In a recent speech entitled, Reinforcing Culture in a Climate of Low Trust, Australian Securities and Investments Commission (ASIC) Commissioner John Price has outlined ASIC’s views on corporate culture and touched on the themes of corporate social licence to operate, and the importance of good governance.
In a recent speech entitled Reinforcing Culture in a Climate of Low Trust, Australian Securities and Investments Commission (ASIC) Commissioner John Price has outlined ASIC’s views on corporate culture and touched on the themes of corporate social licence to operate, and the importance of good governance. Citing the recent Australian Prudential Regulation Authority (APRA) report into the culture and governance of the Commonwealth Bank of Australia (CBA), Mr Price said that the report recommendations are of relevance to all organisations and called on every board to take note.
A high level overview of the key points of his speech is below.
Social Licence to operate — good culture and conduct is the best interests of companies (as well as regulators, investors and the broader community): Mr Price said that there has been a shift in the expectations of companies, 'I would argue that our society has come to expect much more from companies than short-term shareholder returns. The concept of corporate social licence to operate now extends a company’s legitimacy in our society'. He added that that good culture has been demonstrated to be in the best interests of companies and for generating long term shareholder value. Mr Price went on to highlight the potential costs of failure to ensure strong culture: 'Good culture enhances brand loyalty and bolsters reputation, which has a very real financial impact. And, as we all know, there have been some very recent examples where the market value of a company has been significantly eroded as a result of poor culture and conduct' he said. Mr Price also flagged that cultural failure could have regulatory consequences and outlined ASIC's recent enforcement outcomes.
ASIC's areas of focus: Mr Price said that ASIC's role is 'not to dictate a company’s culture nor how a business is run' but that ASIC did expect companies to 'shine a light on their own culture and see if it is sufficiently fit for purpose'. He added that where ASIC identifies elements of poor culture it will 'make this clear to the firms in which we [ASIC] see it'. He then outlined issues ASIC takes into consideration in this regard.
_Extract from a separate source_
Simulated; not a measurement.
{"formula": "Sc2Mg3Hf2", "space_group": "Cmmm", "property": "plasma frequency and Fermi velocity", "method": {"name": "r²SCAN", "program": "The DFT code and BoltzTraP2 26.3.1", "known_error": "In our tests on 28 metals, its plasma frequencies missed the measured ones by 13% in the median and were mostly too high, most of all in the magnets Fe and FeSn, at 1.7 and 2.6 times the measured."}, "notes": ["BoltzTraP2 interpolated the bands from 1488 irreducible k-points. The sums over the Fermi surface are at 300 K, without spin–orbit coupling. The plasma frequency is Drude's, unscreened. All electrons are taken to have one mean free path λ, which isn't calculated. Correlations that make electrons heavier are left out."], "values": {"plasma_frequency_eV": 2.72, "rms_fermi_velocity_1e5_m_per_s": 2.69, "resistivity_times_mean_free_path_1e-16_ohm_m2": 20.4, "lowest_plasma_frequency_eV": 1.99, "highest_plasma_frequency_eV": 3.03, "resistivity_times_mean_free_path_along_best_axis_1e-16_ohm_m2": 16.9, "resistivity_times_mean_free_path_along_worst_axis_1e-16_ohm_m2": 32.6}, "structure": {"cell": {"a": 4.93, "b": 21.323, "c": 3.114}, "sites": [["Sc", "4i", 0, 0.1523, 0], ["Mg", "2a", 0, 0, 0], ["Mg", "4j", 0, 0.4256, 0.5], ["Hf", "4j", 0, 0.2796, 0.5]], "relaxed_in": "r²SCAN", "starting_structure": "a calculated one from the Alexandria database"}, "ground_state": {"method": "r²SCAN", "program": "dft", "energy_above_hull_meV_per_atom": 62, "magnetic_order": "none"}, "notes_on_the_results": {"notes": ["The plasma frequency is 3.03 eV along a, 3.01 along c and 1.99 along b, with a root mean square of 2.72. On their own k-mesh, these sums have 0.91 states per eV and atom at the Fermi level.", "The resistivity times λ is 16.9 × 10⁻¹⁶ Ω m² along c, 17.4 along a and 32.6 along b, with a harmonic mean of 20.4."]}, "run_times": {"this_property": ["r²SCAN single point with band energies (7 atoms, 256 k-points, bands at 98 k-points): 16 s on 4 vCPUs (AMD EPYC).", "r²SCAN single point with band energies, 6 runs (7 atoms, 256 k-points): from 11 s to 15 s (both of those: bands at 320 k-points) on 16 vCPUs (AMD EPYC), summing to 76 s.", "BoltzTraP2, band interpolation and Boltzmann transport, 4 runs (7 atoms, 6 bands): from 3 s (98 irreducible k-points) to 13 s (1,488 irreducible k-points) on 4 vCPUs (Intel Xeon), summing to 23 s.", "Together these used 23 vCPU-minutes."]}}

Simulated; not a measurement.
{"material": "amorphous Sc₀.₆Si₀.₄O₁.₇ on GaN", "family": "amorphous insulators on GaN and silicon carbide", "design": {"channel": "GaN", "host": "Sc", "guest": "Si", "share": 0.4, "nitrogen": 0}, "what": "one periodic stack of amorphous Sc₀.₆Si₀.₄O₁.₇ and GaN(0001), with two interfaces", "formula": "Ga120Sc26H18N120O82Si17", "method": "Quenched from the melt with the learned potential PET-MAD, and partly relaxed in r²SCAN with the channel's inner planes held. The barriers use this stack's line-up, HSE06 edges for the channel, and dielectric-dependent PBE0 edges for the vibrating glass. The channel is two mirrored halves, whose backs are capped with hydrogen and face each other across a gap.", "check_against_measurements": {"summary": "Barriers for holes were compared with 18 photoemission values from three groups, mostly of simple oxides on GaN. A change of insulator within one group's values was 0.63 eV off, against 1.03 eV for predicting no change, but among the metal oxides alone it was hardly better than predicting no change. Barriers for electrons failed the same check (1.6 eV off, no better than no change), and oxynitrides, the interface's own dipole and the other properties are unchecked.", "properties": {"barrier for holes": {"bar": "missed, with an error in a change of 0.63 eV, where 0.5 was allowed and predicting no change gives 1.03", "least_change_taken_as_resolved": "0.65 eV"}}, "failed": {"barrier for electrons": "an error in a change of 1.63 eV, against a bar of 0.50 and 1.60 for predicting no change"}}, "known_limit": "Against 12 measured cases on GaN and SiC, ten of this method's conduction edges were within about 0.8 eV, as often high as low. MgO's was about 3 eV too low, and that of an oxide of Al and Ti 1.5 eV too high. So a change in the barrier for electrons between insulators was no better than predicting none.", "caveats": ["By our own rule, a cell is partly crystallised if its cations' strongest Bragg peak is over half a perfect crystal's. Glassy ones have 0.15 to 0.4 of it, and some lie between.", "The hybrid's gaps of these glasses can miss those of real films by about 2 eV either way. Silica's is 9.9 eV against a measured 8.9 (Afanas'ev and Stesmans, 2000), and MgO's barriers on GaN are 2.3 eV for holes and 0.1 for electrons, against a measured 1.2 and 2.8 (Supardan and colleagues, 2019)."], "quench_ps": 13.8, "partly_crystallised": false, "strongest_bragg_peak_of_the_cations": 0.325, "barriers_ev": {"electrons": 2.944, "holes": 0.947}, "r2scan_gap_at_one_k_point_ev": 2.023, "largest_force_left_ev_angstrom": 0.074, "structure_from_learned_potential": {"lattice_angstrom": [[9.567, 5.524, 0.0], [-9.567, 5.524, 0.0], [0.0, 0.0, 46.55]], "sites_fractional": [["Ga", 0.0008, 0.4962, 0.6012], ["Ga", 0.1665, 0.8347, 0.6032], ["Ga", 0.9986, 0.9961, 0.6008], ["Ga", 0.1686, 0.3327, 0.6031], ["Ga", 0.3317, 0.6655, 0.601], ["Ga", 0.3335, 0.1644, 0.6022], ["Ga", 0.4985, 0.4962, 0.6009], ["Ga", 0.6649, 0.8314, 0.5999], ["Ga", 0.498, 0.9986, 0.6053], ["Ga", 0.6697, 0.3319, 0.6028], ["Ga", 0.8372, 0.6634, 0.6025], ["Ga", 0.8318, 0.1624, 0.6035], ["N", 0.1654, 0.668, 0.5888], ["N", 0.3346, 0.9995, 0.5892], ["N", 0.1655, 0.1644, 0.5893], ["N", 0.3326, 0.4976, 0.5877], ["N", 0.4995, 0.835, 0.5889], ["N", 0.5022, 0.3311, 0.589], ["N", 0.6677, 0.6637, 0.5895], ["N", 0.8327, 0.9986, 0.5882], ["N", 0.6662, 0.1623, 0.5898], ["N", 0.8339, 0.4969, 0.588], ["N", 1.0, 0.8317, 0.5882], ["N", 0.9996, 0.3258, 0.5893], ["Ga", 0.1663, 0.6673, 0.5468], ["Ga", 0.3339, 0.9998, 0.5473], ["Ga", 0.1668, 0.1668, 0.547], ["Ga", 0.3328, 0.4994, 0.5463], ["Ga", 0.4997, 0.8344, 0.5468], ["Ga", 0.5006, 0.3327, 0.5469], ["Ga", 0.6672, 0.666, 0.5468], ["Ga", 0.8336, 0.0007, 0.5464], ["Ga",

These include: how standards of behaviour are set within firms; and 'whether values are being translated into business practices, especially when these may affect customer outcomes'. He added that 'When we [ASIC] identify poor conduct in a firm, ASIC will not only look for any breaches of the law, we may also examine how culture is contributing to that poor conduct as part of our ongoing supervision work'.
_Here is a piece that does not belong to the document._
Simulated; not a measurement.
{"material": "amorphous SiO₂/largely crystalline HfO₂ with an oxide layer of 75% Sn and 25% Ca", "family": "dipole layers between amorphous silica and largely crystalline hafnia", "design": {"dopant": "Ca", "codopant": "Sn", "share": 75}, "added_cations_1e14_per_cm2": {"Ca": 1.81, "Sn": 5.44}, "method": "Learned potentials made this structure. NEP89 quenched the two films, and PET-MAD relaxed them, and then, with every mass set to 25 u, melted the middle of the stack at 5000 K, held it at 3200 K for 4.5 ps, cooled it to 1400 K in 9 ps and then to 100 K, and relaxed it. r²SCAN at 500 eV (PAW, Γ point, dipole correction) then relaxed it for up to 12 steps, towards 0.12 eV/Å. Atoms tagged 0 stayed where the potentials put them, and those tagged 2 moved as one body. The undoped stacks' and crystalline oxides' values were calculated beforehand in the DFT code, with the same PAW files. A threshold shift is the vacuum step of a blank, which is the same stack with a layer of HfO₂, less this stack's.", "check_against_measurements": "This method missed its check: for six elements, differences between mean shifts were 0.32 V off, where 0.25 was allowed and predicting no change gives 0.44. That supports a large change's direction, and not its size. The other quantities are unchecked. No measured shift was compared for Ca. No measured shift was compared for Sn.", "limits": "There is no silicon channel, gate metal or fixed charge, and the layer was put at the interface by hand. The potentials have no explicit long-range electrostatics. PET-MAD's energies favour large dipoles more than r²SCAN's do, so it probably exaggerates differences between layers. The slab's free faces can set its gap. The melt's height is fixed by an assumed volume for each oxide, which the added thickness mostly repeats.", "note": "This is one small glass. Its step scatters from glass to glass by 0.6 to 1.2 V, depending on the layer, so only the mean of many is a prediction. A state's shares are as the DFT code divides it among the atoms, and another division would give other shares.", "zero_of_the_shifts": "The blank only adds HfO₂ to HfO₂, which should shift nothing, yet its vacuum step lies 0.26 ± 0.05 V from that of the stack with no layer, for an unknown cause. So the zero of these shifts is unsure by about that much, and those from the blank were mostly more negative than the measured ones. This layer's mean shift is negative from the blank and positive from the stack with no layer, so the calculation doesn't show which way it moves a threshold.", "threshold_shift_of_all_cells_V": {"mean": -0.205, "standard_error": 0.081, "cells": 120, "mean_from_the_stack_with_no_layer": 0.043}, "r2SCAN": {"vacuum_step_hafnia_less_silica_eV": -0.878, "slab_gap_eV": 2.481, "highest_filled_state_shares": {"Si": 0.0, "O": 0.95, "Hf": 0.04, "Sn": 0.01, "Ca": 0.01}, "lowest_empty_state_shares": {"Si": 0.03, "O": 0.6, "Hf": 0.03, "Sn": 0.33, "Ca": 0.01}, "threshold_shift_V": -0.63, "largest_force_left_eV_per_angstrom": 0.097, "dopants": {"Ca": {"effective_coordination_number": 5.65, "oxygen_bond_angstrom": 2.365, "share_of_its_oxygens_on_Si": 0.38, "share_of_its_oxygens_on_Hf": 0.77}, "Sn": {"effective_coordination_number": 5.05, "oxygen_bond_angstrom": 2.037, "share_of_its_oxygens_on_Si": 0.35, "share_of_its_oxygens_on_Hf": 0.62}}, "Si_O_Si_bridges": 42, "oxygens_on_one_Si": 12, "O_O_bonds": 0}, "structure_from_the_learned_potentials": {"cell_angstrom": [10.5, 10.5, 29.0], "elements": "Si O O O O O O Si O Si O O Si O Si Si O O O O O O O Si O Si Si Si O Si O O Si O Si O O O Si Si O O O O O O Si Si O O O O O O Si Si O O O O O Si Si O O O O Si O Si O Si O Hf Hf O Hf Hf Hf O O Hf Hf O O Hf Hf O Hf O O O O O O O Hf O Hf Hf O O O Hf O O O O O O Hf O O Hf O O O Hf O O O Hf O O O Hf O Hf O O O O O O O Hf Hf O Hf Hf O O O O O O O O Sn O O O O O O Sn Sn O Ca O Sn O Sn Sn O Ca", "tags": "0001010101010001011001101010100111000001011010011110001100101100101111101222212122212212112121222111122122112211111112222221122111212121122121111111111111111111111111", "positions_angstrom": [[4.192, 7.309, 6.304], [10.113, 2.678, 6.98], [5.676, 0.878, 5.182], [5.63, 4.218, 11.624], [7.445, 2.252, 6.687], [5.879, 1.068, 14.653], [2.158, 2.069, 6.458], [7.179, 9.363, 10.098], [2.629, 6.923, 6.076], [7.907, 4.368, 14.264], [1.363, 6.406, 8.405], [3.67, 2.896, 10.57], [7.486, 5.762, 8.638], [6.693, 7.176, 8.525], [5.198, 10.013, 6.001], [8.762, 0.966, 10.362], [8.448, 8.192, 6.437], [7.511, 5.349, 10.209], [10.353, 7.727, 9.895], [10.499, 6.681, 6.037], [5.989, 3.708, 5.314], [9.823, 10.234, 10.588], [2.458, 8.195, 10.2], [3.377, 1.341, 7.254], [9.281, 2.011, 11.48], [1.363, 6.176, 6.777], [0.283, 1.829, 12.127], [5.959, 2.256, 6.064], [7.256, 0.373, 10.713], [1.162, 3.162, 7.14], [6.44, 9.789, 7.022], [8.001, 5.873, 14.873], [1.336, 7.075, 9.893], [1.324, 2.053, 10.929], [8.837, 1.728, 7.285], [5.156, 6.067, 5.944], [8.263, 9.516, 8.84], [6.666, 4.734, 7.684], [5.213, 7.354, 9.142], [10.168, 2.37, 14.849], [4.788, 8.552, 5.398], [4.438, 2.559, 13.24], [4.644, 6.629, 10.441], [4.737, 2.256, 7.164], [6.521, 3.636, 14.667], [1.644, 3.34, 8.696], [6.424, 5.077, 6.09], [5.274, 2.61, 14.681], [8.163, 9.116, 14.218], [0.771, 2.215, 16.06], [9.125, 3.638, 15.123], [8.926, 6.031, 7.955], [8.643, 1.626, 8.892], [3.774, 10.405, 6.67], [4.194, 3.585, 11.948], [9.653, 8.652, 10.992], [4.245, 7.67, 7.902], [7.83, 5.786, 5.59], [5.607, 8.878, 9.923], [1.404, 4.589, 6.454], [1.266, 5.896, 14.015], [2.08, 5.868, 12.596], [8.938, 6.659, 6.444], [8.978, 0.225, 6.672], [9.337, 0.975, 14.824], [2.813, 1.052, 8.751], [1.383, 5.976, 11.135], [2.378, 2.314, 9.752], [0.341, 2.83, 13.423], [6.927, 5.184, 11.741], [8.026, 8.358, 11.042], [8.029, 9.513, 7.23], [5.761, 9.505, 18.022], [9.495, 1.391, 23.391], [4.247, 9.224, 22.29], [0.749, 7.785, 23.815], [5.996, 1.389, 23.392], [0.948, 8.073, 18.409], [9.495, 6.64, 23.39], [4.23, 9.561, 20.181], [2.497, 8.108, 21.998], [7.745, 9.227, 22.294], [2.497, 6.637, 23.387], [4.248, 4.595, 20.202], [0.743, 5.344, 23.757], [0.746, 3.974, 22.289], [9.482, 5.659, 19.659], [7.741, 5.347, 23.764], [0.763, 2.839, 18.39], [6.973, 7.983, 16.289], [7.747, 2.539, 23.817], [0.724, 4.122, 20.075], [5.997, 2.86, 22.002], [1.176, 6.964, 16.649], [7.748, 7.788, 23.818], [4.246, 7.785, 23.816], [7.745, 3.977, 22.292], [7.741, 6.644, 19.815], [7.52, 8.126, 18.311], [6.017, 0.255, 19.618], [7.628, 9.346, 20.16], [2.496, 2.857, 21.997], [4.244, 2.536, 23.816], [2.596, 0.274, 19.663], [7.741, 0.098, 23.766], [9.484, 0.138, 21.807], [2.69, 9.456, 17.945], [3.336, 0.134, 15.35], [0.749, 2.536, 23.815], [2.492, 0.133, 21.805], [2.162, 7.472, 15.039], [5.649, 6.959, 18.56], [3.873, 7.616, 15.946], [10.041, 9.699, 13.884], [4.321, 2.917, 15.927], [0.608, 0.422, 12.807], [2.942, 7.267, 12.943], [0.747, 9.224, 22.289], [9.495, 8.112, 22.002], [5.992, 0.137, 21.806], [0.743, 0.095, 23.759], [4.246, 3.975, 22.289], [2.493, 5.383, 21.805], [7.766, 1.426, 19.959], [9.457, 1.836, 18.103], [5.996, 6.637, 23.391], [5.99, 5.386, 21.804], [2.424, 5.369, 19.706], [2.594, 4.004, 18.198], [0.81, 1.435, 19.798], [4.247, 0.094, 23.762], [9.551, 4.369, 18.056], [5.997, 8.11, 22.003], [6.272, 1.597, 17.849], [9.484, 5.387, 21.805], [6.076, 5.408, 19.713], [7.758, 2.828, 18.563], [9.496, 2.861, 22.002], [2.496, 1.388, 23.389], [9.498, 0.202, 19.439], [4.246, 5.343, 23.76], [0.758, 9.387, 20.09], [2.87, 7.079, 18.779], [0.719, 6.634, 19.866], [3.114, 4.633, 12.524], [7.79, 4.156, 20.133], [10.229, 8.338, 12.453], [1.073, 9.196, 15.07], [6.926, 7.568, 14.305], [8.393, 9.888, 17.935], [5.989, 4.061, 18.212], [3.738, 10.182, 12.022], [4.297, 1.578, 19.597], [8.044, 4.38, 12.654], [9.467, 7.243, 18.104], [4.274, 8.174, 17.812], [4.347, 2.778, 17.92], [0.315, 9.978, 17.641], [9.834, 5.77, 16.245], [6.563, 6.508, 12.596], [4.481, 10.409, 13.809], [5.333, 8.628, 13.505], [1.715, 0.267, 16.445], [3.966, 8.277, 11.525], [2.47, 1.527, 17.871], [7.401, 10.481, 16.073]]}, "structure_after_r2SCAN": {"cell_angstrom": [10.5, 10.5, 29.0], "elements": "Si O O O O O O Si O Si O O Si O Si Si O O O O O O O Si O Si Si Si O Si O O Si O Si O O O Si Si O O O O O O Si Si O O O O O O Si Si O O O O O Si Si O O O O Si O Si O Si O Hf Hf O Hf Hf Hf O O Hf Hf O O Hf Hf O Hf O O O O O O O Hf O Hf Hf O O O Hf O O O O O O Hf O O Hf O O O Hf O O O Hf O O O Hf O Hf O O O O O O O Hf Hf O Hf Hf O O O O O O O O Sn O O O O O O Sn Sn O Ca O Sn O Sn Sn O Ca", "tags": "0001010101010001011001101010100111000001011010011110001100101100101111101222212122212212112121222111122122112211111112222221122111212121122121111111111111111111111111", "positions_angstrom": [[4.192, 7.309, 6.304], [10.113, 2.678, 6.98], [5.676, 0.878, 5.182], [5.614, 4.19, 11.552], [7.445, 2.252, 6.687], [5.862, 1.074, 14.486], [2.158, 2.069, 6.458], [7.167, 9.354, 10.089], [2.629, 6.923, 6.076], [7.86, 4.365, 14.171], [1.363, 6.406, 8.405], [3.69, 2.888, 10.47], [7.486, 5.762, 8.638], [6.693, 7.176, 8.525], [5.198, 10.013, 6.001], [8.734, 0.955, 10.354], [8.448, 8.192, 6.437], [7.528, 5.326, 10.182], [10.333, 7.741, 9.839], [10.499, 6.681, 6.037], [5.989, 3.708, 5.314], [9.789, 10.223, 10.607], [2.434, 8.177, 10.195], [3.377, 1.341, 7.254], [9.273, 2.011, 11.445], [1.363, 6.176, 6.777], [0.274, 1.828, 12.078], [5.959, 2.256, 6.064], [7.232, 0.362, 10.709], [1.162, 3.162, 7.14], [6.44, 9.789, 7.022], [7.989, 5.876, 14.736], [1.31, 7.075, 9.876], [1.334, 2.046, 10.905], [8.837, 1.728, 7.285], [5.156, 6.067, 5.944], [8.263, 9.516, 8.84], [6.666, 4.734, 7.684], [5.213, 7.354, 9.142], [10.106, 2.352, 14.736], [4.788, 8.552, 5.398], [4.407, 2.496, 13.101], [4.634, 6.612, 10.416], [4.737, 2.256, 7.164], [6.452, 3.668, 14.547], [1.644, 3.34, 8.696], [6.424, 5.077, 6.09], [5.242, 2.605, 14.547], [8.115, 9.112, 14.02], [0.741, 2.199, 15.905], [9.049, 3.596, 15.022], [8.926, 6.031, 7.955], [8.643, 1.626, 8.892], [3.774, 10.405, 6.67], [4.177, 3.565, 11.848], [9.637, 8.628, 10.963], [4.245, 7.67, 7.902], [7.83, 5.786, 5.59], [5.6, 8.874, 9.906], [1.404, 4.589, 6.454], [1.222, 5.841, 13.929], [2.036, 5.808, 12.522], [8.938, 6.659, 6.444], [8.978, 0.225, 6.672], [9.278, 0.963, 14.695], [2.813, 1.052, 8.751], [1.322, 5.943, 11.08], [2.373, 2.304, 9.726], [0.309, 2.853, 13.344], [6.903, 5.152, 11.679], [8.01, 8.335, 11.022], [8.029, 9.513, 7.23], [5.743, 9.492, 17.753], [9.453, 1.313, 23.102], [4.206, 9.146, 22.001], [0.707, 7.707, 23.525], [5.954, 1.311, 23.102], [0.92, 8.032, 18.172], [9.453, 6.562, 23.101], [4.19, 9.474, 19.871], [2.455, 8.03, 21.708], [7.703, 9.149, 22.004], [2.455, 6.559, 23.098], [4.212, 4.516, 19.897], [0.701, 5.266, 23.468], [0.704, 3.896, 21.999], [9.462, 5.601, 19.382], [7.699, 5.269, 23.474], [0.722, 2.801, 18.131], [6.899, 7.972, 16.071], [7.706, 2.461, 23.528], [0.69, 4.079, 19.805], [5.955, 2.782, 21.713], [1.224, 6.876, 16.481], [7.706, 7.71, 23.529], [4.204, 7.707, 23.527], [7.703, 3.899, 22.002], [7.725, 6.579, 19.543], [7.51, 8.064, 18.071], [5.986, 0.212, 19.356], [7.568, 9.282, 19.878], [2.455, 2.779, 21.707], [4.202, 2.458, 23.527], [2.558, 0.228, 19.406], [7.7, 0.02, 23.477], [9.442, 0.06, 21.517], [2.657, 9.417, 17.673], [3.277, 0.136, 15.074], [0.707, 2.458, 23.526], [2.45, 0.055, 21.516], [2.19, 7.446, 14.899], [5.626, 6.936, 18.345], [3.906, 7.595, 15.766], [10.013, 9.686, 13.804], [4.249, 2.91, 15.748], [0.606, 0.428, 12.777], [2.935, 7.184, 12.859], [0.705, 9.146, 22.0], [9.453, 8.034, 21.713], [5.95, 0.059, 21.517], [0.701, 0.017, 23.469], [4.204, 3.897, 22.0], [2.451, 5.305, 21.515], [7.725, 1.374, 19.688], [9.418, 1.792, 17.846], [5.955, 6.559, 23.101], [5.948, 5.308, 21.515], [2.387, 5.33, 19.436], [2.547, 3.982, 17.916], [0.78, 1.389, 19.534], [4.205, 0.016, 23.472], [9.564, 4.322, 17.782], [5.956, 8.032, 21.713], [6.22, 1.561, 17.594], [9.442, 5.309, 21.516], [6.048, 5.355, 19.442], [7.724, 2.771, 18.294], [9.454, 2.783, 21.713], [2.455, 1.31, 23.1], [9.479, 0.162, 19.165], [4.204, 5.265, 23.471], [0.724, 9.334, 19.832], [2.858, 7.072, 18.596], [0.684, 6.589, 19.609], [3.08, 4.582, 12.432], [7.757, 4.101, 19.841], [10.253, 8.301, 12.403], [1.055, 9.133, 14.944], [6.883, 7.571, 14.135], [8.389, 9.818, 17.682], [5.958, 4.026, 17.93], [3.637, 10.196, 11.823], [4.268, 1.528, 19.374], [8.027, 4.354, 12.568], [9.451, 7.197, 17.825], [4.257, 8.165, 17.64], [4.298, 2.771, 17.728], [0.307, 9.972, 17.423], [9.911, 5.712, 15.973], [6.489, 6.476, 12.506], [4.445, 10.523, 13.546], [5.29, 8.693, 13.274], [1.714, 0.249, 16.232], [3.964, 8.259, 11.496], [2.475, 1.495, 17.646], [7.295, 10.438, 15.9]]}, "run_times": ["melt and quench of 2 cells with the learned potential PET-MAD, 64 runs (166 atoms): 2,030 to 5,473 s each on 4 vCPUs (AMD EPYC, Intel Xeon).", "r²SCAN relaxation, 126 runs (166 atoms): 122 to 878 s each on 16 vCPUs (AMD EPYC, Intel Xeon).", "HSE06 single point, 4 runs (166 atoms): 543 to 712 s each on 16 vCPUs (AMD EPYC, Intel Xeon)."]}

Boards are expected to be active, vigilant and effective in their oversight of culture: Mr Price noted that in some cases, boards are 'surprised' by issues raised in ASIC reviews, despite the fact that the issues identified are based on the firm's own data. This suggests, Mr Price said, 'a deficiency in the risk governance, oversight and, sometimes, the accountability frameworks within the firm'. Mr Price emphasised that the regulator expects boards to actively monitor and oversee culture. 'The board plays a role in setting the tone, influencing and overseeing culture, and ensuring the right governance framework is in place – one that functions in a manner which elevates material risks to the board for attention and action. This requires non-executive directors to be active in their oversight – to constructively challenge and question management' he said. He added that 'boards need to ask themselves whether their company has a "good news" culture, where problems are buried rather than dealt with appropriately' and that functions supporting the risk governance framework are adequately resourced. Mr Price acknowledged that for directors not involved in the daily operations of a company, monitoring culture could pose challenges but said 'there are a range of matters a board can consider' to assist in this respect (eg those outlined in the guide, Managing culture: A good practice guide (see: Governance News 15/12/2018.))
Australian Prudential Regulation Authority's (APRA) report into the Commonwealth Bank of Australia: Commenting on the recent APRA report (see: Governance News 04/05/2018) Mr Price stated that it 'neatly encapsulates some areas of good governance worthy of consideration' and that the recommendations should be considered by all organisations. In particular, he highlighted the following issues (identified in the APRA report): more rigorous board and executive governance of non-financial risks; exacting accountability standards reinforced by remuneration practices; substantial operational risk management and compliance functions; asking the question ‘Should we?’ in relation to all decisions and dealings with customers; cultural change to support enhanced risk identification and remediation.